§ **EXERCISE**
A bare number is the expected answer: the count of lines in the data holding "splitting".
================
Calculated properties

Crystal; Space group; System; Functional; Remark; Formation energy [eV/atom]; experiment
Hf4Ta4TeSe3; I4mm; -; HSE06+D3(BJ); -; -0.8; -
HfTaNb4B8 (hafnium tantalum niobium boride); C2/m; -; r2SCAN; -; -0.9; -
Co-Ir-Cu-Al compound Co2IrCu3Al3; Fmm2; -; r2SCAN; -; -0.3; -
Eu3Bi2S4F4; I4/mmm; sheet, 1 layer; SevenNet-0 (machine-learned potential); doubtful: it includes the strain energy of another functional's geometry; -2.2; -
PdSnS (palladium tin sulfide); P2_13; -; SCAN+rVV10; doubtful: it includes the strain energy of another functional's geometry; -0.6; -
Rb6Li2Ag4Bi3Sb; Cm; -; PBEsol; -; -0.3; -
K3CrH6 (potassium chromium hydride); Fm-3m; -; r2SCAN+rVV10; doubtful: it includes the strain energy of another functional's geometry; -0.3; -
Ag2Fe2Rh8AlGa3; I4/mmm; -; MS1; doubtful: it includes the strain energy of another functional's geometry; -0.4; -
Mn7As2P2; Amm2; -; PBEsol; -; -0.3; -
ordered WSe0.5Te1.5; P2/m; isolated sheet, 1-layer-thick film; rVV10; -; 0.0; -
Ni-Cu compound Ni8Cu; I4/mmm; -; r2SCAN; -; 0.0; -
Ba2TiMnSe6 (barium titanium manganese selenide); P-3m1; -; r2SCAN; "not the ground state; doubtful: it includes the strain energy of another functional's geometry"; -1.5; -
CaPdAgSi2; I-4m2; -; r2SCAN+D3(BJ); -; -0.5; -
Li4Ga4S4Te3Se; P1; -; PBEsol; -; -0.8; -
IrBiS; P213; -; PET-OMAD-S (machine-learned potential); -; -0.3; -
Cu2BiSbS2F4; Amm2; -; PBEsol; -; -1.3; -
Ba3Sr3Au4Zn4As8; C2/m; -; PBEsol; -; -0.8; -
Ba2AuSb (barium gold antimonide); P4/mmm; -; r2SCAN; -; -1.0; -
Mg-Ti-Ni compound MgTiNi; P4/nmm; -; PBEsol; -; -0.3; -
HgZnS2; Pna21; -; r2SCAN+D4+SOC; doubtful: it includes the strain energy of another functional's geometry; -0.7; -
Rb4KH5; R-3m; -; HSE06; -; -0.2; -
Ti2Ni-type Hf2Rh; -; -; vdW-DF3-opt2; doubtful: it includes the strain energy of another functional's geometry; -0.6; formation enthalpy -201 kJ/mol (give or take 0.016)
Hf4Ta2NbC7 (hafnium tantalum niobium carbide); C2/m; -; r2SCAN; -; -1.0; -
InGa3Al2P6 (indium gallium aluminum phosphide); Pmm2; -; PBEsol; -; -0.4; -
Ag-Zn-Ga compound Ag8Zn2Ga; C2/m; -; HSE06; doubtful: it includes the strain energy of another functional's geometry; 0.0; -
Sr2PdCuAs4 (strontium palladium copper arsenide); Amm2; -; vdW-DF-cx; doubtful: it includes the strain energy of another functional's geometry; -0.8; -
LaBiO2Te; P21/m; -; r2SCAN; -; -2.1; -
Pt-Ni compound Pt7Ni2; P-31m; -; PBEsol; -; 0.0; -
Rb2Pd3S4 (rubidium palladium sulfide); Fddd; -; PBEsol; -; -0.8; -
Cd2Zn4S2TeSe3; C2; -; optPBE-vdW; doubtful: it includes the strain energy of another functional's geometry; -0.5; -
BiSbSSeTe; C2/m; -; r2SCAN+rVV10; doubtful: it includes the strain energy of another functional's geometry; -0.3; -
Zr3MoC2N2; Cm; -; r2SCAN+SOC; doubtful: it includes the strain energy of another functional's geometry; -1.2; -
================
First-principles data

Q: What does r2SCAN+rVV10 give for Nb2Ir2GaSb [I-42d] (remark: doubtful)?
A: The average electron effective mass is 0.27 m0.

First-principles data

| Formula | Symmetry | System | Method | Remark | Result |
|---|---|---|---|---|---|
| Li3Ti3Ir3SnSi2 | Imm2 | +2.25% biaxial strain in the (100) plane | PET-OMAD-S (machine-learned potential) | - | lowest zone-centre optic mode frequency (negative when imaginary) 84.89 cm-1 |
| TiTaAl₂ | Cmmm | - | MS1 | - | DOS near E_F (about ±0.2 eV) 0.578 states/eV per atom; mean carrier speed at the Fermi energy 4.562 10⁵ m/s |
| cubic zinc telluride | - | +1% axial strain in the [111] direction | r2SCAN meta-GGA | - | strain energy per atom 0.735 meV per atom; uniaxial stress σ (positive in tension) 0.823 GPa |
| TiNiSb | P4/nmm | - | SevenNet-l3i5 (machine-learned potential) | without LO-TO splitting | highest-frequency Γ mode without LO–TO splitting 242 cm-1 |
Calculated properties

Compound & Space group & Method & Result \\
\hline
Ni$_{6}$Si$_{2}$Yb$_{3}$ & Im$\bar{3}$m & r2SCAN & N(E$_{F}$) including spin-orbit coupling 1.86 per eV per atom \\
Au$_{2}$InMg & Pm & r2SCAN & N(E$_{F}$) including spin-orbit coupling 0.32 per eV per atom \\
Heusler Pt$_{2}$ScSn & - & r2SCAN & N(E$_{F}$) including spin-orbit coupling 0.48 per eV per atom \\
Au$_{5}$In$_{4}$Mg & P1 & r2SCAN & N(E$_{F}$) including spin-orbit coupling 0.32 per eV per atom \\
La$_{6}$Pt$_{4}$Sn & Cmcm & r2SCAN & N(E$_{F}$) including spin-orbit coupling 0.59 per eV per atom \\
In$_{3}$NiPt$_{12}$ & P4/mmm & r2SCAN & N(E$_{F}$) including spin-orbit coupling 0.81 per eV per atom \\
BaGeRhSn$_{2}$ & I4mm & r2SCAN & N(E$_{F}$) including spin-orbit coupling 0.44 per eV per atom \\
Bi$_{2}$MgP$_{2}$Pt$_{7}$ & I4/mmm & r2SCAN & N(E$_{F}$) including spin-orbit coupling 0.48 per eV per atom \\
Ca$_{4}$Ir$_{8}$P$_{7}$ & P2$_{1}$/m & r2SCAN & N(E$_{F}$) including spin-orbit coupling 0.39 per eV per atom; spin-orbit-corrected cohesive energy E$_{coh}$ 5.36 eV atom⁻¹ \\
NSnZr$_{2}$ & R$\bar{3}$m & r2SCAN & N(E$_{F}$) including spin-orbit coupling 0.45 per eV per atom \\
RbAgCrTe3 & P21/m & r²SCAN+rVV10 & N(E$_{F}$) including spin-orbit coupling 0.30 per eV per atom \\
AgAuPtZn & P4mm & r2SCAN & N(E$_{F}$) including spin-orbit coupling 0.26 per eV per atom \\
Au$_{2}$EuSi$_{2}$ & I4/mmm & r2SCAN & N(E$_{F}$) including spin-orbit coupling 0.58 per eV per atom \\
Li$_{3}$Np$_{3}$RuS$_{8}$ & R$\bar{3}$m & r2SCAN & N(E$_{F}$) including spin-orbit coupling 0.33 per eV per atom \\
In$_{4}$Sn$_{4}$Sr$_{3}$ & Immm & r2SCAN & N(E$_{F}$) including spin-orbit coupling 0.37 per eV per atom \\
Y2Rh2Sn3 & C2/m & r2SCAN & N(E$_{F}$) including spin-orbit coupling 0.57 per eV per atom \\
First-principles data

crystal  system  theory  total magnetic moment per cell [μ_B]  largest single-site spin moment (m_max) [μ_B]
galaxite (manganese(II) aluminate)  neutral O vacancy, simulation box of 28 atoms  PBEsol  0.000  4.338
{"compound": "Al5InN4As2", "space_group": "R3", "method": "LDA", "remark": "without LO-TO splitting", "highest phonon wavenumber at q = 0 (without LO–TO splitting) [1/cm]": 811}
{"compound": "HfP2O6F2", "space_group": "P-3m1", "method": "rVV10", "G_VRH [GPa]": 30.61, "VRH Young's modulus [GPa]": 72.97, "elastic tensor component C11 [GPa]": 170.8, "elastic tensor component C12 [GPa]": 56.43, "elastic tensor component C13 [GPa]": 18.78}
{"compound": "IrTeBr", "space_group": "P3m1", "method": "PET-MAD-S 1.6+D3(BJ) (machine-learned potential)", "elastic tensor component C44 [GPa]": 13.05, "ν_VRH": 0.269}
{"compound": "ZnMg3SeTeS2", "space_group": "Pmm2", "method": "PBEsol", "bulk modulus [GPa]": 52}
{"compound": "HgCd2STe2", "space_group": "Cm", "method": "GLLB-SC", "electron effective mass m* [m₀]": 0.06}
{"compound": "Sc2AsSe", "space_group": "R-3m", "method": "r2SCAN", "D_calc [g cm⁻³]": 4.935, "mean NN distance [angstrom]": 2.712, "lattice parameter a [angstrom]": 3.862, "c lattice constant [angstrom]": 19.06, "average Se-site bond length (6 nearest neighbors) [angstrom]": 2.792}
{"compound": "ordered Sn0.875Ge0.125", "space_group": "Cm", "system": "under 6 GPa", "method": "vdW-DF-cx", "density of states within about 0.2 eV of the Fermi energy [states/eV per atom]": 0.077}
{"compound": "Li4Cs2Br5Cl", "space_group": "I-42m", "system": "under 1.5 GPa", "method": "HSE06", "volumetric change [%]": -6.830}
================
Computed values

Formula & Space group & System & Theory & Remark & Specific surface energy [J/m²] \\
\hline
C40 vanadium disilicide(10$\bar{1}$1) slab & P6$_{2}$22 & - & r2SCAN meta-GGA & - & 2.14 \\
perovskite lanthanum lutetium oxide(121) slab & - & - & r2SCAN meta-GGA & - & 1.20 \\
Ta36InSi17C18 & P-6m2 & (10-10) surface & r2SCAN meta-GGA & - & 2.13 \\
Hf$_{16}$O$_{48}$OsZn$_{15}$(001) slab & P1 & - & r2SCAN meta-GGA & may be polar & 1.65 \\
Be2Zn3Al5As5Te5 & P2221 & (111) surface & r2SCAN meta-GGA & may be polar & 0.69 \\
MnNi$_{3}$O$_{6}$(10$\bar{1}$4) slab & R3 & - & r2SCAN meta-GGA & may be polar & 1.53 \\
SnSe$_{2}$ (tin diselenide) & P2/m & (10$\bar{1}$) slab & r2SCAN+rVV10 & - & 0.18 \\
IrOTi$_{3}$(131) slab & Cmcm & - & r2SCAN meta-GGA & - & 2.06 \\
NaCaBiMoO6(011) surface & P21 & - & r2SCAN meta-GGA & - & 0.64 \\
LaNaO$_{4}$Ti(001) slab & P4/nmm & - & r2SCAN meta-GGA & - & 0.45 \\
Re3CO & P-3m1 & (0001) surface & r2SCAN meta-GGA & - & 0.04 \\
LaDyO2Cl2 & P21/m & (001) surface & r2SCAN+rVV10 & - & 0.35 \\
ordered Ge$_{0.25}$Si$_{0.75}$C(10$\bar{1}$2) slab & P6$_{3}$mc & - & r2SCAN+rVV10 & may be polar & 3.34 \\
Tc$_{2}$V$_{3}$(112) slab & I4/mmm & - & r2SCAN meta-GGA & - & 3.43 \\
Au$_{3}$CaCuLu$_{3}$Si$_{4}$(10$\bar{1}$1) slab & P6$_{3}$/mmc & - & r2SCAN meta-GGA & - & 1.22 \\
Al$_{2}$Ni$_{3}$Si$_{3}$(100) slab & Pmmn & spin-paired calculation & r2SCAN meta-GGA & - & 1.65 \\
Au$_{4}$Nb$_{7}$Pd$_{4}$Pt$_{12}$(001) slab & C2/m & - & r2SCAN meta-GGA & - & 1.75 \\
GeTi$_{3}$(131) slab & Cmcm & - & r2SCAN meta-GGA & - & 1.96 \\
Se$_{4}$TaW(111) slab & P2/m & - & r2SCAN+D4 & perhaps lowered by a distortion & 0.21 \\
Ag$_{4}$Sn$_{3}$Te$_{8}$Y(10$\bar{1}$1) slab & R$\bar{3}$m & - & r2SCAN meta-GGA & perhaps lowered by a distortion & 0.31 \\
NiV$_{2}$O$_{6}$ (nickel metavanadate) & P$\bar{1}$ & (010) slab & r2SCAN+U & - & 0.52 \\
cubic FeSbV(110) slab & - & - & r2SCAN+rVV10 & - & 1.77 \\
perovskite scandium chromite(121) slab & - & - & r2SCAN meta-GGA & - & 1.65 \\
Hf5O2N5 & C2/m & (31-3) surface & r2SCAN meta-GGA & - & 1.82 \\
================
§ **TASK OUTPUT**
2